## Exercise
Which sentences in the comment thread about spam, within the comment by Uber+Banker, contain the word "they" (capitalized or not)? List all of them in full, in the order they appear.

17 of 188 comments (clear)

  1. Perhaps by Gonoff · · Score: 4, Funny

    they might work better if they got spammed every day? If we can persuade these guys to get hotmail addresses, they might understand better...

    --
    I'll see your Constitution and raise you a Queen.
    1. Re:Perhaps by Uber+Banker · · Score: 5, Insightful

      The summary said "neither technology nor laws are yet capable of completely dealing with the plague".

      The fact they discussed it means they recognise a problem. Technology or laws not yet capable of meeting it mean they now recognise a deficiency -- a deficiency needs a solution.

      I hope they can divert resources to creating this solution. They need to throw rosources, legal and technological, and *WE* need to keep them aware (or indeed, make them more aware), so it doesn't slip down the government's priority list.

      As for your hotmail address, I suggest you ditch hotmail. I did five years ago, and that was not soon enough.

## Source data
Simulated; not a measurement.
{"formula": "C10H9NO6", "space_group": "P-1", "property": "orbital make-up of the electronic states", "method": {"name": "r²SCAN+rVV10, with Löwdin's projections of the states", "program": "our DFT code", "known_error": "In our tests on 61 crystals, our DFT code and VASP agreed within 0.05 eV on a centre and 1 point on a share nine times in ten, but another choice of orbitals often changes a share by 10 to 60% of itself, and typically moves a centre by 0.1 eV, or by 0.3 for an early metal's d and 0.7 for a metal's p."}, "notes": ["Our DFT code projects the states on free atoms' orbitals, made orthogonal by Löwdin's method, and our own script averages over energy, so counts and shares are approximate.", "A shell's centre is the mean energy of the middle 80% of its filled states, over all its element's atoms, and its marks are the means around their 10% and 90% points. Its count includes its share of the bonds, so a formally empty shell has one too.", "What a shell has below the lowest energy that is counted, as in the 2s bands of N, O and F, is left out, so its count can be short.", "Energies are from the valence-band top, and states are counted down to −12 eV. A shell may have gaps between its marks, so its centre is a mean and needn't be a level. Weight in a distant band can pull a mark far out, and the centre too.", "The shares of the highest filled and the lowest empty state are means over any states that are degenerate with them. Those within 0.3 eV can differ, since a flatter band nearby can outweigh that state.", "The rest of the states lies in shells that aren't named, such as most elements' outer s, or in no orbital, as between the atoms.", "The remaining notes are on the crystal's structure and ground state.", "In a crystal of molecules, the gap in r²SCAN+rVV10 was typically 35 to 45% narrower than by G₀W₀ in our tests."], "structure": {"cell": {"a": 3.791, "b": 10.538, "c": 12.533, "alpha": 106.95, "beta": 95.31, "gamma": 92.22}, "sites": [["C", "2i", 0.0007, 0.0602, 0.2658], ["C", "2i", 0.0112, 0.2125, 0.7989], ["C", "2i", 0.1147, 0.8575, 0.1321], ["C", "2i", 0.1316, 0.0067, 0.6646], ["C", "2i", 0.1242, 0.9959, 0.1646], ["C", "2i", 0.135, 0.1449, 0.6978], ["C", "2i", 0.2441, 0.7894, 0.0229], ["C", "2i", 0.2827, 0.2161, 0.6236], ["C", "2i", 0.3489, 0.5836, 0.8967], ["C", "2i", 0.4245, 0.4242, 0.5986], ["H", "2i", 0.0126, 0.3197, 0.8239], ["H", "2i", 0.1328, 0.5714, 0.83], ["H", "2i", 0.2322, 0.9534, 0.5871], ["H", "2i", 0.2265, 0.0511, 0.1123], ["H", "2i", 0.2733, 0.3954, 0.5159], ["H", "2i", 0.4185, 0.488, 0.9057], ["H", "2i", 0.2981, 0.5948, 0.4102], ["H", "2i", 0.3963, 0.5278, 0.6431], ["H", "2i", 0.4247, 0.3629, 0.1216], ["O", "2i", 0.1562, 0.7403, 0.6206], ["O", "2i", 0.1773, 0.2651, 0.2494], ["O", "2i", 0.2335, 0.6567, 0.0025], ["O", "2i", 0.284, 0.3485, 0.6664], ["O", "2i", 0.3489, 0.8465, 0.9598], ["O", "2i", 0.3943, 0.1612, 0.5356], ["N", "2i", 0.0077, 0.2057, 0.3007]], "relaxed_in": "r²SCAN+rVV10", "starting_structure": "a measured one from the Crystallography Open Database"}, "values": {"filled_shells": {"C 2p": {"electrons_per_atom": 2.6, "centre_eV": -4.43, "lower_mark_eV": -8.7, "upper_mark_eV": -0.8}, "H 1s": {"electrons_per_atom": 0.7, "centre_eV": -4.72, "lower_mark_eV": -9.2, "upper_mark_eV": -1.9}, "O 2p": {"electrons_per_atom": 4.4, "centre_eV": -2.89, "lower_mark_eV": -7.1, "upper_mark_eV": -0.3}, "N 2p": {"electrons_per_atom": 2.0, "centre_eV": -7.08, "lower_mark_eV": -9.3, "upper_mark_eV": -5.7}}, "shares_within_0.3_eV_of_the_valence_band_top_percent": {"O 2p": 72, "C 2p": 25, "the rest": 2}, "shares_within_0.3_eV_of_the_conduction_band_bottom_percent": {"O 2p": 39, "C 2p": 36, "N 2p": 22, "the rest": 3}, "shares_of_the_highest_filled_state_percent": {"O 2p": 87, "C 2p": 11, "the rest": 2}, "shares_of_the_lowest_empty_state_percent": {"O 2p": 41, "C 2p": 30, "N 2p": 26, "the rest": 3}}, "ground_state": {"method": "r²SCAN+rVV10", "program": "our DFT code", "energy_above_hull_meV_per_atom": 348, "magnetic_order": "none"}, "notes_on_the_results": {"notes": ["The remaining notes are on the crystal's structure and ground state.", "Its volume ends 8% smaller than in the measured structure from which it began. The calculation leaves out thermal and zero-point expansion."]}, "run_times": {"this_property": ["Our DFT code, r²SCAN+rVV10 single point with density of states (52 atoms, 63 k-points, 450-point k-mesh for the density of states): 2.0 min on 16 vCPUs (AMD EPYC)."]}}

## Reply to the exercise
- The fact they discussed it means they recognise a problem.
- Technology or laws not yet capable of meeting it mean they now recognise a deficiency -- a deficiency needs a solution.
- I hope they can divert resources to creating this solution.
- They need to throw rosources, legal and technological, and *WE* need to keep them aware (or indeed, make them more aware), so it doesn't slip down the government's priority list.